Submarines would have the same effect from the pressure wave “wake” they generate.

Planing hulls, on the other hand, use a different set of rules. the hull lifts from the water and skims on the surface. Speed is limited only by effective power. Waterskis work from the same rules.

An inexact analogy might be a starship on impulse power in Einsteinian space versus being on warp drive in hyperspace.

Indeed, it is for this reason that surfaced submarines are operationally limited to “Full” speed when surfaced. Increasing the ordered speed to “Flank” speed on the surface results in a negligible increase in speed but vastly more reactor power. It’s basically a waste of fuel.

(Submerged, the situation is different, as modern submarines with their “teardrop-shaped” hulls are primarily designed for submerged operation.)

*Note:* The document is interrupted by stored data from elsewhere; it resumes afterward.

* Ta9Ir8AuIn2Sn7 in I-4m2: HSE06 calculated VBM–CBM gap 1.36 eV
* Rb2HTeI in R3m: HSE06 calculated VBM–CBM gap 3.64 eV
* TaAu2 in P6/mmm: r²SCAN+rVV10 calculated VBM–CBM gap 0.00 eV
* TiReTcTe in P4/nmm: HSE06 calculated VBM–CBM gap 0.00 eV
* Pb4Lu2O7 in P2_1: HSE06 calculated VBM–CBM gap 3.06 eV
* Ba2PdTiO5 in P4/mmm: HSE06 calculated VBM–CBM gap 2.46 eV
* GeRuSe in Pmn21: an optimally tuned hybrid with spin-orbit coupling calculated VBM–CBM gap 0.76 eV
* Ba2ZrTeO6 in Fm-3m: HSE06 calculated VBM–CBM gap 3.13 eV
* wurtzite BeTe: DD-r²SCANH with spin-orbit coupling calculated VBM–CBM gap 2.96 eV [experimental value: BeTe (zinc blende, F-43m): band gap = 2.8 eV (300 K, indirect, optical reflection)]
* In3As2P in Imm2: HSE06 calculated VBM–CBM gap 0.72 eV [experimental value: In3As2P (alloy, F-43m): band gap = 0.7 eV (0 K, transmission edge and photoluminescence)]
* CaCu2O3 in Cmmm: HSEsol calculated VBM–CBM gap 2.92 eV
* CsBr2Cl5 in P-1: HSE06 calculated VBM–CBM gap 2.57 eV
* AlB4 in P6/mmm: r²SCAN calculated VBM–CBM gap 0.00 eV
* Ta3O6(BO3) in Imma: HSE06 calculated VBM–CBM gap 4.00 eV
* (B3P4H16)(BF4) in P1: HSE06 calculated VBM–CBM gap 6.82 eV
* Ca2BiTaO6 in P2_1: HSE06 calculated VBM–CBM gap 4.67 eV
* tetragonal V2O(PO4): HSE06 calculated VBM–CBM gap 0.00 eV [experimental value: V2O(PO4) (C2/c): band gap = 0.48 eV (thermal activation of resistivity)]
* Sn5Se4S in R3m: HSE06 calculated VBM–CBM gap 0.24 eV
* CdSbAs in Pna2_1: r²SCAN calculated VBM–CBM gap 0.88 eV
* Ge2Si in P4_2/ncm: HSE06 calculated VBM–CBM gap 1.27 eV
* Mg2ZnAs2 in I4_1/acd: HSE06 calculated VBM–CBM gap 1.58 eV
* full-Heusler Ru2HfSn: HSE06 calculated VBM–CBM gap 0.36 eV
* CdTe2 in Pa-3: HSE06 calculated VBM–CBM gap 1.05 eV [experimental value: CdTe2 (Pa-3): band gap = 1.08 eV (film, indirect gap)]
* Cs3AsTe3 in C2/c: HSE06 calculated VBM–CBM gap 1.40 eV
* ZnSi2S in R3m: DD-RSH-CAM with spin-orbit coupling calculated VBM–CBM gap 1.76 eV
* RuOsIr4Zn2Ga4Ge4 in Pnn2: HSE06 calculated VBM–CBM gap 0.33 eV
* HfZr2Ta2O11 in Pnna: HSE06 calculated VBM–CBM gap 4.82 eV
* SrCa3Sn4O12 in Pm: HSE06 calculated VBM–CBM gap 3.98 eV
* In4Sn in I4/m: r²SCAN+rVV10 calculated VBM–CBM gap 0.00 eV
* Rb2NaSbSe2S2 in Fmm2: DD-r²SCANH with spin-orbit coupling calculated VBM–CBM gap 3.57 eV
* CaMnAlF7 in P2/m: r²SCAN+U calculated VBM–CBM gap 4.92 eV
* CuBe2BSe4 in I-42m: DD-RSH-CAM with spin-orbit coupling calculated VBM–CBM gap 3.24 eV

Deceptive visual conditions undoubtedly played a part, but the main reason the iceberg wasn’t spotted earlier was the calm sea—there were no breakers around its base, which would have provided at least some illumination. Also, one of the lookouts (Frederick Fleet, IIRC) testifed that had they been equipped with binoculars, they could probably have seen it a bit earlier. The *Titanic *officers’ failure to supply the lookouts in the crow’s nest with binoculars was never satisfactorily explained.

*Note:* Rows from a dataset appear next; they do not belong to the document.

Calculated properties

LDA predicts that trigonal Sn<sub>3</sub>S<sub>5</sub>Te [P31m, no. 157] (remark: doubtful) has a reciprocal of the direction-averaged inverse hole effective mass of 0.716 m0.
r2SCAN+D3(BJ) predicts that Li2Ba2PAs [P-6m2] has a reciprocal of the direction-averaged inverse hole effective mass of 0.354 m0.
rev-vdW-DF2 predicts that orthorhombic AgKRbSb [Ama2, no. 40] (remark: doubtful) has a reciprocal of the direction-averaged inverse hole effective mass of 1.704 m0.
PBEsol gives orthorhombic ordered Sc<sub>0.625</sub>In<sub>0.375</sub>N [Immm, no. 71] a reciprocal of the direction-averaged inverse hole effective mass of 0.959 m0, a VRH shear modulus G of 128.1 GPa, a Young's modulus (Voigt–Reuss–Hill average) of 316.2 GPa, a ν<sub>VRH</sub> of 0.234 and a longitudinal wave speed c<sub>L</sub> in a polycrystal of 7.817 km/s.
r²SCAN predicts that trigonal SnZr<sub>2</sub>Pb<sub>3</sub>O<sub>9</sub> [P3m1, no. 156] has a reciprocal of the direction-averaged inverse hole effective mass of 0.961 m0.
rSCAN gives trigonal IrNaSe<sub>2</sub> [P-3m1, no. 164] a reciprocal of the direction-averaged inverse hole effective mass of 0.968 m0.
LDA gives rhombohedral In<sub>3</sub>ScSe<sub>6</sub> [R3m, no. 160] (remark: doubtful: the gap is so narrow that the bands may be inverted) a reciprocal of the direction-averaged inverse hole effective mass of 0.589 m0.
HISS gives trigonal ZnSrO<sub>2</sub> [P3<sub>1</sub>21, no. 152] a reciprocal of the direction-averaged inverse hole effective mass of 2.280 m0, a VRH shear modulus G of 36.56 GPa, a Young's modulus (Voigt–Reuss–Hill average) of 98.54 GPa, a C11 of 164.1 GPa, a C12 of 97.84 GPa and a C13 of 76.40 GPa.
optB88-vdW predicts that orthorhombic ordered Sn<sub>0.5</sub>Ge<sub>0.5</sub>Se<sub>0.5</sub>Te<sub>0.5</sub> [Pmc2<sub>1</sub>, no. 26] has a reciprocal of the direction-averaged inverse hole effective mass of 0.693 m0, a VRH shear modulus G of 13.07 GPa, a Young's modulus (Voigt–Reuss–Hill average) of 32.79 GPa and a ν<sub>VRH</sub> of 0.255.
N12 predicts that Cs2SeS2 [Cmc21] has a reciprocal of the direction-averaged inverse hole effective mass of 3.123 m0.
HLE17 predicts that tetragonal Cd<sub>2</sub>GeTe<sub>4</sub> [I-4, no. 82] has a reciprocal of the direction-averaged inverse hole effective mass of 0.301 m0.
r²SCAN gives Sr2LaTaO6 [C2/m] a reciprocal of the direction-averaged inverse hole effective mass of 3.226 m0.
LDA gives monoclinic BiSbS<sub>2</sub>Te [Cm, no. 8] (remark: doubtful) a reciprocal of the direction-averaged inverse hole effective mass of 0.205 m0.
LDA gives hexagonal ordered Rb<sub>2</sub>NaP<sub>0.5</sub>As<sub>0.5</sub> [P-6m2, no. 187] (remark: doubtful: the gap is so narrow that the bands may be inverted) a reciprocal of the direction-averaged inverse hole effective mass of 0.868 m0.
LDA predicts that triclinic ordered LiSnBr<sub>0.5</sub>Cl<sub>2.5</sub> [P1, no. 1] (remark: doubtful) has a reciprocal of the direction-averaged inverse hole effective mass of 1.829 m0.
r²SCAN predicts that ScAlO3 [Pm-3m] has a reciprocal of the direction-averaged inverse hole effective mass of 0.660 m0.
PBEsol predicts that triclinic V<sub>3</sub>Nb<sub>3</sub>Hf<sub>2</sub>S<sub>12</sub> [P1, no. 1] (remark: doubtful) has a reciprocal of the direction-averaged inverse hole effective mass of 1.795 m0.
PBEsol predicts that rhombohedral InSc<sub>3</sub>Zn<sub>2</sub>O<sub>8</sub> [R-3m, no. 166] (remark: doubtful) has a reciprocal of the direction-averaged inverse hole effective mass of 1.625 m0.
r²SCAN gives rhombohedral NaNCO [R3m, no. 160] (at 7.5 GPa) a reciprocal of the direction-averaged inverse hole effective mass of 1.880 m0.
r²SCAN gives Na3Tl2Br5 [C2/m] a reciprocal of the direction-averaged inverse hole effective mass of 1.002 m0.
LDA gives hexagonal Mg<sub>6</sub>Se<sub>5</sub>S [P-62m, no. 189] a reciprocal of the direction-averaged inverse hole effective mass of 0.419 m0.
PBEsol+U predicts that monoclinic H<sub>4</sub>FeO<sub>2</sub>Br<sub>2</sub> [C2/m, no. 12] has a reciprocal of the direction-averaged inverse hole effective mass of 2.936 m0 and a highest spin moment of any atom of 3.697 Bohr magnetons.
r²SCAN gives SrLuAgSe3 [C2/m] a reciprocal of the direction-averaged inverse hole effective mass of 0.393 m0 and a highest Γ-point phonon frequency of the simulation cell of 189.4 cm⁻¹.
r²SCAN gives tetragonal Rb<sub>2</sub>AsI<sub>5</sub> [I4mm, no. 107] a reciprocal of the direction-averaged inverse hole effective mass of 1.397 m0.
LDA predicts that cubic TlPtHfLi [F-43m, no. 216] has a reciprocal of the direction-averaged inverse hole effective mass of 0.504 m0.
rev-vdW-DF2 predicts that Sn2Ge2SSe3 [Pm] has a reciprocal of the direction-averaged inverse hole effective mass of 0.403 m0, a VRH shear modulus G of 16.96 GPa, a Young's modulus (Voigt–Reuss–Hill average) of 42.45 GPa and a ν<sub>VRH</sub> of 0.252.
r²SCAN gives triclinic AlAg<sub>2</sub>BTe<sub>3</sub>Se [P1, no. 1] a reciprocal of the direction-averaged inverse hole effective mass of 0.275 m0, a VRH shear modulus G of 20.12 GPa, a Young's modulus (Voigt–Reuss–Hill average) of 53.83 GPa, a highest Γ-point phonon frequency of the simulation cell of 513.3 cm⁻¹, an Ag<sub>2</sub>AlBSe<sub>4</sub>–Ag<sub>2</sub>AlBTe<sub>4</sub> mixing energy (I-4 endmembers as reference) of 9.703 meV per atom and a ν<sub>VRH</sub> of 0.338.
LDA+U predicts that trigonal SnTi<sub>2</sub>Ba<sub>3</sub>O<sub>9</sub> [P-3m1, no. 164] (remark: doubtful) has a reciprocal of the direction-averaged inverse hole effective mass of 1.094 m0.
r²SCAN gives rhombohedral ordered Mg<sub>0.2</sub>Cd<sub>0.4</sub>Zn<sub>0.4</sub>Se [R3m, no. 160] a reciprocal of the direction-averaged inverse hole effective mass of 0.373 m0.
rMGGAC gives orthorhombic GaAlPBi [Pmm2, no. 25] a reciprocal of the direction-averaged inverse hole effective mass of 0.161 m0.
r²SCAN predicts that orthorhombic Ga<sub>2</sub>SSe<sub>2</sub> [Imm2, no. 44] has a reciprocal of the direction-averaged inverse hole effective mass of 1.121 m0, a VRH shear modulus G of 22.49 GPa, a Young's modulus (Voigt–Reuss–Hill average) of 55.24 GPa, a ν<sub>VRH</sub> of 0.228 and a longitudinal wave speed c<sub>L</sub> in a polycrystal of 3.763 km/s.
HLE16 gives rhombohedral AuBa<sub>2</sub>N [R-3m, no. 166] (remark: doubtful) a reciprocal of the direction-averaged inverse hole effective mass of 0.772 m0.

It should also be noted that the Californian’s “warning” thirty minutes prior to the collision was never identifed as such, and WO Operator Jack Phillips probably took it it as ship-to-ship chit-chat. A proper warning would have required Phillips to acknowledge receipt and pass it on to the bridge at once. However, nothing can justify Captain Lord’s failure to rouse his own radioman after being informed that a ship was firing rockets in the night.

It’s hard to believe, but Captain Smith actually ordered another boiler to be put on line Sunday evening, bringing the ship’s speed up to 24 knots for the first (and only) time. It’s been speculated that he wanted to get out of the ice zone as quickly as possible. He also ordered that they proceed at full speed for several minutes after striking the iceberg; no one has ever been able to explain why.

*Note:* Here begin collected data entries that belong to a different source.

First-principles data

complexation reaction [Al(C3H2O4)(H2O)4]⁺ + C3H2O4²⁻ → [Al(C3H2O4)2(H2O)2]⁻ + 2 H2O in water, ligand, in any protonation state: malonate | ωB97M-V/SMD//B3LYP-D4 with 12 explicit outer waters (remark: this method missed its lab check; the method's mean absolute error on like measurements is 1.8 log units) | log10 of the binding constant at 25 °C 8.3 | standard Gibbs energy of reaction at 25 °C -47.1 kJ/mol
solution-phase equilibrium C2H7NO + [Zn(C2H7NO)(H2O)4]²⁺ ⇌ [Zn(C2H7NO)2(H2O)2]²⁺ + 2 H2O (solvent: water), ligand, in any protonation state: ethanolamine | ωB97M-V/SMD//B3LYP-D4 with 12 explicit outer waters (remark: this method missed its lab check; the method's mean absolute error on like measurements is 1.8 log units) | log10 of the binding constant at 25 °C 3.4 | standard Gibbs energy of reaction at 25 °C -19.1 kJ/mol
[Ru(H2O)6]³⁺(aq) + C3H6NO2⁻(aq) ⇌ [Ru(C3H6NO2)(H2O)4]²⁺(aq) + 2 H2O, ligand, in any protonation state: β-alaninate | ωB97M-V/SMD//B3LYP-D4 with no outer waters (remark: this method missed its lab check; the method's mean absolute error on like measurements is 8.1 log units) | log10 of the binding constant at 25 °C 29.3 | standard Gibbs energy of reaction at 25 °C -167.0 kJ/mol
the aqueous equilibrium [CoCl(H2O)5]²⁺ + Cl⁻ ⇌ [CoCl2(H2O)4]⁺ + H2O | r²SCAN-D4/SMD//B3LYP-D4 with 12 explicit outer waters (remark: the same calculation in ωB97M-V/SMD missed its lab check; the method's mean absolute error on like measurements is 1.9 log units) | log10 of the binding constant at 25 °C -0.6
[Cu(CH2N5)(H2O)5]⁺(aq) + CH2N5⁻(aq) ⇌ [Cu(CH2N5)2(H2O)3](aq) + 2 H2O, ligand, in any protonation state: 5-aminotetrazolate | LC-ωPBE-D3(BJ)/SMD//B3LYP-D4 with no outer waters (remark: the same calculation in ωB97M-V/SMD missed its lab check; the method's mean absolute error on like measurements is 8.8 log units) | log10 of the binding constant at 25 °C 9.7
the aqueous equilibrium [Ca(H2O)9]²⁺ + C2H4NO2⁻ ⇌ [Ca(C2H4NO2)(H2O)5]⁺ + 4 H2O, ligand, in any protonation state: glycinate | PBE0-D3(BJ)/SMD//B3LYP-D4 with no outer waters (remark: the same calculation in ωB97M-V/SMD missed its lab check; the method's mean absolute error on like measurements is 8.8 log units) | log10 of the binding constant at 25 °C 10.6
the aqueous equilibrium [Cu(H2O)4]⁺ + SO4²⁻ ⇌ [Cu(SO4)(H2O)2]⁻ + 2 H2O, ligand, in any protonation state: sulfate | r²SCAN-D4/SMD//B3LYP-D4 with 12 explicit outer waters (remark: the same calculation in ωB97M-V/SMD missed its lab check; the method's mean absolute error on like measurements is 1.9 log units) | log10 of the binding constant at 25 °C 3.7
the aqueous equilibrium [Co(H2O)6]²⁺ + H2PO2⁻ ⇌ [Co(H2PO2)(H2O)5]⁺ + H2O, ligand, in any protonation state: hypophosphite | r²SCAN-D4/SMD//B3LYP-D4 with no outer waters (remark: the same calculation in ωB97M-V/SMD missed its lab check; the method's mean absolute error on like measurements is 8.8 log units) | log10 of the binding constant at 25 °C 6.8
conversion of aqueous [Cu(H2O)4]⁺ and C2F3O2⁻ into dissolved [Cu(C2F3O2)(H2O)3] plus H2O, ligand, in any protonation state: trifluoroacetate | ωB97M-V/C-PCM//B3LYP-D4 with no outer waters (remark: the same calculation in ωB97M-V/SMD missed its lab check) | log10 of the binding constant at 25 °C 2.7
[Pd(H2O)4]²⁺ + Cl⁻ = [PdCl(H2O)3]⁺ + H2O in aqueous solution | ωB97M-V/SMD//B3LYP-D4 with 12 explicit outer waters (remark: this method missed its lab check; the method's mean absolute error on like measurements is 1.8 log units; a structure keeps a stray imaginary mode) | log10 of the binding constant at 25 °C 5.0 | standard Gibbs energy of reaction at 25 °C -28.4 kJ/mol
complex formation step CH5N + [Ga(H2O)6]³⁺ ⇌ [Ga(CH5N)(H2O)5]³⁺ + H2O in aqueous medium, ligand, in any protonation state: methylamine | r²SCAN-D4/SMD//B3LYP-D4 with no outer waters (remark: the same calculation in ωB97M-V/SMD missed its lab check; the method's mean absolute error on like measurements is 8.8 log units) | log10 of the binding constant at 25 °C 6.7
aqueous-phase ligand exchange between [PbF2(H2O)] and F⁻ yielding [PbF3]⁻ + H2O | r²SCAN-D4/SMD//B3LYP-D4 with 12 explicit outer waters (remark: the same calculation in ωB97M-V/SMD missed its lab check; the method's mean absolute error on like measurements is 1.9 log units) | log10 of the binding constant at 25 °C 0.5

The attempt to “port around” the iceberg by swinging the ship’s bow one way and its stern another failed in part because the central propeller shut down, depriving the rudder of its slipstream and making it harder to steer. In addition, Titanic’s sea trials had been completely inadequate—no one really knew how well a ship that big could maneuver.

If memory serves, isn’t this part of the reason for the traditional long-and-narrow shape of cruiser hulls? They were built for speed, and that’s a good way to optimize for speed. Unless I’m badly mistaken.

He was a time traveler preserving the timeline by making sure the Titanic sunk. :stuck_out_tongue:

Nit Pick warning.
Captain Smith would not have had the authority to “order another boiler to be put on line”. He would have had the authority to order enough turns to make 24 knots. The Chief Engineer would then make the decision if another boiler would be necessary.